» **Passage provided**:
————

2001-02-09 Thread Robert J. MacG. Dawson



Eric Bohlman wrote:

> 
> You might also want to touch on operationalism (W. Edwards Deming's
> writings would be good introductions).  The Florida election would be a
> good example to use: to an operationalist, it's completely meaningless to
> talk about the True Vote without reference to how the vote is counted, and
> it would be nonsense to compare counting methods based on how close they
> get to the "true" totals.

*Would* that be a good example (unless one were trying to attack
operationalism?)  An election seems to me like an excellent example of a
situation in which there *is* a reality in there somewhere even if you
cannot get to it - the intention of the voter. The true total is what
you would get if every legally eligible voter was able to vote and
permitted to double-check the counting of their own vote. A good
counting system is one that gives a result close to this. If
operationalism says this is nonsense, then operationalism is an ass.

A faireer application of operationalism might be the system up to the
point where the vote is cast; there is a very real question about what
the "true" popular will is when some people choose not to vote.
Obviously, penalizing nonvoters (as I believe Australia still does) or
offering rides to the polling station changes things one way; hassling
voters, having few polling stations, or having byzantine requirements
for potentially eligible voters to be permitted to vote changes things
in the other way.  (While the Florida decision to permit the Republicans
to correct technically invalid applications for overseas ballots was
illegal, one can see the point of including voters - what was truly
reprehensible was that the Democrats were not permitted to make similar
corrections.) However, it is probably true that there is no
"platinum-iridium standard" for how to handle the potential voter who
does not care enough to vote.

————

» **Work request**: In the message thread on operationalism and elections, whose writings does Eric Bohlman say would be good introductions to operationalism?

» **Dataset extract**:
————

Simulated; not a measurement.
{"material": "P4₂/mnm TiO₂(110) on P4₂/m PdS(110)", "family": "junctions of semiconductors and insulators", "design": {"substrate": "PdS", "film": "TiO2", "fit": 1}, "method": "One abrupt interface between two stoichiometric slabs in vacuum, at 0 K, with the film strained to the substrate. Indices are on the axes of each space group's standard setting. Each crystal was relaxed beforehand in r²SCAN+rVV10 in VASP. The learned potential PET-MAD ranked its faces and endings, and with D3 chose the arrangement, and but for magnetic metals and some other magnets set the film's thinning and inner displacements and each slab's far face, which DFT holds as they are. r²SCAN+rVV10 in our DFT code (PAW, 480 eV, dipole correction) relaxed up to 6 Å on each side of the interface, and the same atoms of each slab alone, for up to three pairs of endings. The values are those of the pair with the highest work of separation less the cost of its two cuts, which is the potential's less what the bare slabs gain in DFT. Band edges are those of the unstrained bulk crystals in HSE06, plus any spin–orbit shift from r²SCAN in VASP, lined up by the atoms' potentials in each slab's middle, and followed to the interface along any field there.", "check_against_measurements": {"summary": "The valence offsets were compared with published measurements on 103 pairs, whatever face was measured, and the conduction offsets on 40, many of them derived from measured gaps. They were 0.91 and 0.93 eV off (root mean square). Half of the valence offsets were within 0.38 eV, but 19 missed by over 1 eV, and the worst by 3.9 eV. Sorted afterwards, those with a face that is said to be made neutral by a partly filled plane, or with a warning of a field, did no better than predicting no change, and those with a gap of over 6 eV were about 1.2 eV off. The work and the dipole are unchecked. About a fifth of the library was added after this comparison: most of its magnets, ordered alloys and semimetals, every crystal of over 24 atoms, and those with Pr, Nd or a noble gas.", "properties": {"valence offset": {"bar": "missed, with a mean error in a change of 0.92 eV, against a bar of 0.35 and 1.76 for predicting no change", "least_change_taken_as_resolved": "0.95 eV"}, "conduction offset": {"bar": "missed, with a mean error in a change of 0.70 eV, against a bar of 0.35 and 1.42 for predicting no change", "least_change_taken_as_resolved": "0.95 eV"}}}, "warnings": ["Nothing tests how far the two crystals would react in time, or whether this interface could be grown. Other faces, endings or oxygen contents can give very different values."], "caution": "Some of these results are doubtful; see the notes after them.", "substrate": {"formula": "PdS", "space_group": "P4_2/m", "lattice_lengths_A": [6.448, 6.448, 6.615], "face": "(110)", "cells_in_the_ending": 1, "outer_planes_before_relaxing": "PdS₂, Pd₂ at 1.2 Å, S₂ at 1.8 Å, Pd₂ at 2.3 Å (the cut goes through a plane of Pd₂S₄, and leaves it partly filled, with PdS₂)", "on_the_relaxed_bare_face": "each element's outermost atom lies at a depth of 0.0 Å for S and 0.4 Å for Pd", "hse06_gap_eV": 0.88, "r2scan_rvv10_gap_without_spin_orbit_coupling_eV": 0.17, "spin_orbit_coupling_included": true, "bare_ionisation_energy_eV": 6.85, "bare_electron_affinity_eV": 5.97}, "film": {"formula": "TiO2", "space_group": "P4_2/mnm", "lattice_lengths_A": [4.587, 4.587, 2.957], "face": "(110)", "cells_in_the_ending": 1, "outer_planes_before_relaxing": "O, Ti₂O₂ at 1.3 Å, O at 2.5 Å", "on_the_relaxed_bare_face": "each element's outermost atom lies at a depth of 0.0 Å for O and 1.0 Å for Ti", "note": "The lattice lengths are the unstrained crystal's, and the bare levels the strained film's.", "hse06_gap_eV": 3.37, "r2scan_rvv10_gap_without_spin_orbit_coupling_eV": 2.21, "spin_orbit_coupling_included": false, "bare_ionisation_energy_eV": 8.12, "bare_electron_affinity_eV": 4.75}, "fit": "3 cells of TiO₂(110) on 1 of PdS(110), with [1-10] along [001], in 60.3 Å² and 188 atoms; the film is strained by +2.8% and +2.0% in the plane and −0.9% along its normal", "values": {"valence_offset_eV": -2.2, "conduction_offset_eV": 0.29, "work_of_separation_J_per_m2": 0.36, "shortest_distance_across_A": 1.63, "interface_dipole_eV": -0.93, "alignment": "straddling (type I), with the lower conduction edge in PdS and the higher valence edge in PdS"}, "standard_errors": {}, "definitions": {"valence_offset_eV": "The film's valence edge less the substrate's.", "conduction_offset_eV": "The film's conduction edge less the substrate's.", "work_of_separation_J_per_m2": "The energy to part the interface into two relaxed slabs, with the film still strained.", "shortest_distance_across_A": "The shortest distance between an atom of the substrate and one of the film.", "interface_dipole_eV": "How far joining raises the film's levels against the substrate's, from where a common vacuum level puts them."}, "search": ["the learned potential PET-MAD, with D3's dispersion, relaxed 32 placings, and has a work of separation of 0.57 J/m² for this one", "PdS ends, before relaxing and in one cell of its face, in PdS₂, Pd₂ at 1.2 Å, S₂ at 1.8 Å, Pd₂ at 2.3 Å (the cut goes through a plane of Pd₂S₄, and leaves it partly filled, with PdS₂)", "TiO₂ ends, before relaxing and in one cell of its face, in O, Ti₂O₂ at 1.3 Å, O at 2.5 Å"], "other_endings": [], "bonding": "shortest distance across 1.63 Å (O–S, the film's atom first); contacts within 1.17 times their covalent radii and 0.7 Å of both atoms' shortest: O–S 1.7 per nm² at 1.63 Å, Ti–S 1.7 per nm² at 2.50 Å", "structure": {"cell_A": [[6.615, 0.0, 0.0], [0.0, 9.119, 0.0], [0.0, 0.0, 56.0]], "symbols": "Pd S S Pd Pd S S Pd Pd S S Pd Pd S S Pd Pd S S Pd Pd S S Pd Pd S S Pd Pd S S Pd Pd S S Pd Pd S S Pd Pd S S Pd Pd S S Pd Pd S S Pd Pd S S Pd Pd S S Pd Pd S S Pd Pd S S Pd Pd S S Pd Pd S S Pd Pd S S Pd O Ti Ti O O O O Ti Ti O O O O Ti Ti O O O O Ti Ti O O O O Ti Ti O O O O Ti Ti O O O O Ti Ti O O O O Ti Ti O O O O Ti Ti O O O O Ti Ti O O O O Ti Ti O O O O Ti Ti O O O O Ti Ti O O O O Ti Ti O O O O Ti Ti O O O O Ti Ti O O O O Ti Ti O O O O Ti Ti O O O", "substrate_atoms": 80, "positions_from_the_learned_potential_A": [[6.62, 6.39, 7.68], [5.04, 5.09, 6.66], [1.57, 5.09, 6.65], [6.61, 3.59, 7.7], [3.31, 5.82, 8.03], [1.78, 2.26, 8.29], [4.83, 2.26, 8.29], [5.06, 0.11, 9.01], [1.55, 0.11, 9.0], [4.91, 6.94, 9.39], [1.7, 6.94, 9.39], [3.31, 3.32, 9.74], [6.61, 5.56, 10.28], [1.55, 4.03, 11.16], [5.07, 4.03, 11.16], [6.61, 2.31, 11.17], [3.31, 6.83, 11.16], [5.11, 0.57, 11.24], [1.5, 0.57, 11.24], [0.0, 8.16, 12.21], [3.31, 1.25, 12.49], [1.79, 6.84, 12.93], [4.82, 6.84, 12.93], [4.96, 4.56, 13.46], [1.65, 4.56, 13.46], [4.82, 2.27, 13.98], [1.79, 2.27, 13.98], [3.31, 7.87, 14.42], [0.0, 0.96, 14.7], [1.52, 8.6, 15.73], [5.1, 8.6, 15.73], [0.0, 6.84, 15.74], [3.31, 2.28, 15.74], [5.1, 5.08, 15.74], [1.52, 5.08, 15.74], [0.0, 3.6, 16.77], [3.31, 5.81, 17.05], [1.79, 2.28, 17.49], [4.82, 2.28, 17.49], [4.96, 0.0, 18.01], [1.65, 0.0, 18.01], [4.82, 6.83, 18.54], [1.79, 6.83, 18.54], [3.31, 3.31, 18.98], [0.0, 5.52, 19.26], [1.52, 4.04, 20.29], [5.1, 4.04, 20.29], [0.0, 2.28, 20.29], [3.31, 6.84, 20.29], [5.1, 0.52, 20.3], [1.52, 0.52, 20.3], [0.0, 8.16, 21.33], [3.31, 1.25, 21.61], [1.79, 6.84, 22.05], [4.82, 6.84, 22.05], [4.96, 4.56, 22.57], [1.65, 4.56, 22.57], [4.82, 2.27, 23.09], [1.79, 2.27, 23.09], [3.31, 7.87, 23.54], [6.61, 0.95, 23.78], [1.5, 8.57, 24.79], [5.11, 8.58, 24.79], [6.61, 6.82, 24.84], [3.31, 2.28, 24.86], [5.09, 5.07, 24.87], [1.51, 5.06, 24.85], [6.61, 3.59, 25.91], [3.29, 5.84, 26.14], [1.75, 2.2, 26.6], [4.86, 2.22, 26.62], [4.98, 9.1, 27.04], [1.59, 9.08, 27.04], [4.83, 6.89, 27.68], [1.66, 6.83, 27.59], [3.28, 3.05, 28.13], [6.53, 5.45, 28.37], [1.64, 4.23, 29.29], [4.85, 4.19, 29.53], [3.23, 5.84, 28.97], [4.75, 7.03, 49.35], [1.43, 7.02, 47.96], [4.72, 8.57, 48.32], [0.21, 8.54, 48.24], [2.67, 8.54, 48.26], [4.73, 7.0, 46.85], [1.46, 7.01, 46.17], [4.91, 7.03, 45.01], [1.64, 8.53, 44.82], [3.43, 8.52, 44.91], [6.06, 8.53, 44.93], [1.45, 7.01, 43.67], [4.76, 7.01, 42.97], [1.54, 7.11, 41.71], [4.88, 8.56, 41.71], [0.15, 8.5, 41.72], [2.71, 8.54, 41.71], [4.76, 7.01, 40.46], [1.45, 7.01, 39.75], [4.84, 7.11, 38.49], [1.58, 8.56, 38.49], [3.45, 8.5, 38.5], [6.02, 8.54, 38.49], [1.45, 7.01, 37.24], [4.76, 7.01, 36.54], [1.58, 7.06, 35.33], [4.93, 8.53, 35.45], [0.15, 8.52, 35.32], [2.74, 8.54, 35.3], [4.76, 7.04, 34.05], [1.41, 7.04, 33.37], [4.69, 7.01, 32.27], [1.35, 8.5, 31.86], [3.49, 8.51, 31.96], [5.97, 8.52, 31.92], [1.42, 6.95, 30.89], [4.75, 0.95, 49.35], [1.43, 0.95, 47.96], [4.72, 2.5, 48.32], [0.21, 2.46, 48.24], [2.67, 2.46, 48.26], [4.73, 0.92, 46.85], [1.46, 0.94, 46.17], [4.91, 0.95, 45.01], [1.64, 2.45, 44.82], [3.43, 2.44, 44.91], [6.06, 2.45, 44.93], [1.45, 0.93, 43.67], [4.76, 0.93, 42.97], [1.54, 1.03, 41.71], [4.88, 2.48, 41.71], [0.15, 2.43, 41.72], [2.71, 2.46, 41.71], [4.76, 0.93, 40.46], [1.45, 0.93, 39.75], [4.84, 1.03, 38.49], [1.58, 2.48, 38.49], [3.45, 2.43, 38.5], [6.02, 2.46, 38.49], [1.45, 0.93, 37.24], [4.76, 0.93, 36.54], [1.57, 0.97, 35.31], [4.92, 2.5, 35.32], [0.14, 2.43, 35.29], [2.73, 2.45, 35.27], [4.75, 0.91, 34.05], [1.44, 0.91, 33.34], [4.7, 0.9, 32.27], [1.52, 2.27, 32.07], [3.49, 2.39, 31.95], [6.0, 2.41, 31.99], [1.43, 0.93, 30.84], [4.75, 3.99, 49.35], [1.43, 3.99, 47.96], [4.72, 5.53, 48.32], [0.21, 5.5, 48.24], [2.67, 5.5, 48.26], [4.73, 3.96, 46.85], [1.46, 3.98, 46.17], [4.91, 3.99, 45.01], [1.64, 5.49, 44.82], [3.43, 5.48, 44.91], [6.06, 5.49, 44.93], [1.45, 3.97, 43.67], [4.76, 3.97, 42.97], [1.54, 4.07, 41.71], [4.88, 5.52, 41.71], [0.15, 5.47, 41.72], [2.71, 5.5, 41.71], [4.76, 3.97, 40.46], [1.45, 3.97, 39.75], [4.84, 4.07, 38.49], [1.58, 5.52, 38.49], [3.45, 5.47, 38.5], [6.02, 5.5, 38.49], [1.45, 3.97, 37.24], [4.76, 3.97, 36.54], [1.58, 4.0, 35.23], [4.93, 5.45, 35.32], [0.13, 5.48, 35.29], [2.73, 5.5, 35.27], [4.78, 3.96, 34.02], [1.43, 3.96, 33.33], [4.91, 3.95, 32.06], [1.5, 5.61, 32.19], [3.46, 5.53, 32.06], [5.99, 5.5, 32.04], [1.4, 3.96, 30.85]], "relaxed_positions_A": [[6.62, 6.39, 7.68], [5.04, 5.09, 6.66], [1.57, 5.09, 6.65], [6.61, 3.59, 7.7], [3.31, 5.82, 8.03], [1.78, 2.26, 8.29], [4.83, 2.26, 8.29], [5.06, 0.11, 9.01], [1.55, 0.11, 9.0], [4.91, 6.94, 9.39], [1.7, 6.94, 9.39], [3.31, 3.32, 9.74], [6.61, 5.56, 10.28], [1.55, 4.03, 11.16], [5.07, 4.03, 11.16], [6.61, 2.31, 11.17], [3.31, 6.83, 11.16], [5.11, 0.57, 11.24], [1.5, 0.57, 11.24], [0.0, 8.16, 12.21], [3.31, 1.25, 12.49], [1.79, 6.84, 12.93], [4.82, 6.84, 12.93], [4.96, 4.56, 13.46], [1.65, 4.56, 13.46], [4.82, 2.27, 13.98], [1.79, 2.27, 13.98], [3.31, 7.87, 14.42], [0.0, 0.96, 14.7], [1.52, 8.6, 15.73], [5.1, 8.6, 15.73], [0.0, 6.84, 15.74], [3.31, 2.28, 15.74], [5.1, 5.08, 15.74], [1.52, 5.08, 15.74], [0.0, 3.6, 16.77], [3.31, 5.81, 17.05], [1.79, 2.28, 17.49], [4.82, 2.28, 17.49], [4.96, 0.0, 18.01], [1.65, 0.0, 18.01], [4.82, 6.83, 18.54], [1.79, 6.83, 18.54], [3.31, 3.31, 18.98], [0.0, 5.52, 19.26], [1.52, 4.04, 20.29], [5.1, 4.04, 20.29], [0.0, 2.28, 20.29], [3.31, 6.84, 20.29], [5.1, 0.52, 20.3], [1.52, 0.52, 20.3], [0.0, 8.16, 21.33], [3.31, 1.25, 21.61], [1.79, 6.84, 22.05], [4.82, 6.84, 22.05], [4.96, 4.56, 22.57], [1.65, 4.56, 22.57], [4.82, 2.27, 23.09], [1.79, 2.27, 23.09], [3.31, 7.87, 23.54], [6.61, 0.94, 23.78], [1.5, 8.57, 24.78], [5.11, 8.58, 24.79], [6.61, 6.81, 24.85], [3.31, 2.27, 24.88], [5.08, 5.07, 24.87], [1.52, 5.06, 24.85], [6.61, 3.6, 25.91], [3.29, 5.86, 26.13], [1.74, 2.19, 26.63], [4.88, 2.21, 26.64], [5.02, 9.08, 27.03], [1.56, 9.06, 27.02], [4.85, 6.88, 27.69], [1.66, 6.82, 27.61], [3.3, 3.05, 28.13], [6.54, 5.44, 28.41], [1.63, 4.19, 29.29], [4.87, 4.15, 29.56], [3.24, 5.81, 28.96], [4.74, 7.03, 49.38], [1.42, 7.03, 47.99], [4.72, 8.58, 48.35], [0.2, 8.54, 48.28], [2.66, 8.54, 48.3], [4.73, 7.0, 46.88], [1.45, 7.02, 46.2], [4.9, 7.03, 45.04], [1.63, 8.53, 44.85], [3.42, 8.53, 44.94], [6.05, 8.53, 44.97], [1.44, 7.01, 43.7], [4.75, 7.01, 43.0], [1.53, 7.11, 41.74], [4.87, 8.56, 41.74], [0.14, 8.51, 41.75], [2.7, 8.55, 41.74], [4.75, 7.01, 40.49], [1.44, 7.01, 39.78], [4.83, 7.11, 38.52], [1.57, 8.56, 38.53], [3.44, 8.51, 38.53], [6.01, 8.55, 38.52], [1.44, 7.01, 37.28], [4.75, 7.01, 36.57], [1.57, 7.06, 35.33], [4.91, 8.53, 35.46], [0.14, 8.54, 35.35], [2.72, 8.54, 35.33], [4.75, 7.04, 34.07], [1.41, 7.06, 33.39], [4.7, 6.98, 32.28], [1.35, 8.51, 31.88], [3.49, 8.53, 31.97], [5.98, 8.54, 31.95], [1.4, 6.97, 30.92], [4.74, 0.95, 49.38], [1.42, 0.95, 47.99], [4.72, 2.5, 48.35], [0.2, 2.46, 48.28], [2.66, 2.47, 48.3], [4.73, 0.92, 46.88], [1.45, 0.94, 46.2], [4.9, 0.95, 45.04], [1.63, 2.45, 44.85], [3.42, 2.45, 44.94], [6.05, 2.46, 44.97], [1.44, 0.93, 43.7], [4.75, 0.93, 43.0], [1.53, 1.03, 41.74], [4.87, 2.48, 41.74], [0.14, 2.43, 41.75], [2.7, 2.47, 41.74], [4.75, 0.93, 40.49], [1.44, 0.93, 39.78], [4.83, 1.03, 38.52], [1.57, 2.48, 38.53], [3.44, 2.43, 38.53], [6.01, 2.47, 38.52], [1.44, 0.93, 37.28], [4.75, 0.93, 36.57], [1.54, 0.97, 35.31], [4.89, 2.51, 35.33], [0.13, 2.44, 35.31], [2.72, 2.45, 35.31], [4.74, 0.91, 34.06], [1.44, 0.92, 33.36], [4.69, 0.89, 32.28], [1.51, 2.29, 32.06], [3.49, 2.41, 31.98], [6.0, 2.41, 32.02], [1.43, 0.94, 30.86], [4.74, 3.99, 49.38], [1.42, 3.99, 47.99], [4.72, 5.54, 48.35], [0.2, 5.5, 48.28], [2.66, 5.5, 48.3], [4.73, 3.96, 46.88], [1.45, 3.98, 46.2], [4.9, 3.99, 45.04], [1.63, 5.49, 44.85], [3.42, 5.49, 44.94], [6.05, 5.5, 44.97], [1.44, 3.97, 43.7], [4.75, 3.97, 43.0], [1.53, 4.07, 41.74], [4.87, 5.52, 41.74], [0.14, 5.47, 41.75], [2.7, 5.51, 41.74], [4.75, 3.97, 40.49], [1.44, 3.97, 39.78], [4.83, 4.07, 38.52], [1.57, 5.52, 38.53], [3.44, 5.47, 38.53], [6.01, 5.51, 38.52], [1.44, 3.97, 37.28], [4.75, 3.97, 36.57], [1.54, 4.0, 35.24], [4.9, 5.45, 35.32], [0.13, 5.49, 35.31], [2.71, 5.51, 35.3], [4.76, 3.96, 34.04], [1.42, 3.97, 33.36], [4.9, 3.92, 32.04], [1.5, 5.62, 32.2], [3.44, 5.55, 32.09], [5.98, 5.52, 32.06], [1.42, 3.97, 30.89]], "largest_force_eV_per_A": 0.053}, "notes_on_the_results": {"warnings": ["PdS's bare levels, and so the dipole, are those of its partly filled plane, and may be far from a real surface's. So may the line-up, where the crystals hardly bond.", "The slab of TiO₂ carries a field, by which its levels are put 0.24 eV lower at the interface than in its middle. The values are less sure for that.", "The joined cell has next to no gap in r²SCAN, so the offsets depend on how the states there are filled."]}, "run_times": ["structure search with the learned potential PET-MAD and D3 (188 atoms): 347 s on 16 vCPUs (Intel Xeon).", "r²SCAN+rVV10 potentials and edges of a bulk crystal in our DFT code, 2 runs (6 to 16 atoms): 4 to 8 s each on 16 vCPUs (AMD EPYC, Intel Xeon).", "HSE06 band edges of a bulk crystal in our DFT code, 2 runs (6 to 16 atoms): 6 to 10 s each on 16 vCPUs (AMD EPYC).", "r²SCAN+rVV10 relaxation of a slab in our DFT code, 3 runs (80 to 188 atoms): 76 to 986 s each on 16 vCPUs (AMD EPYC).", "r²SCAN+rVV10 single point of a slab in our DFT code, 3 runs (80 to 188 atoms): 37 to 288 s each on 16 vCPUs (AMD EPYC)."]}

————

» **Solution to this exercise**: W. Edwards Deming's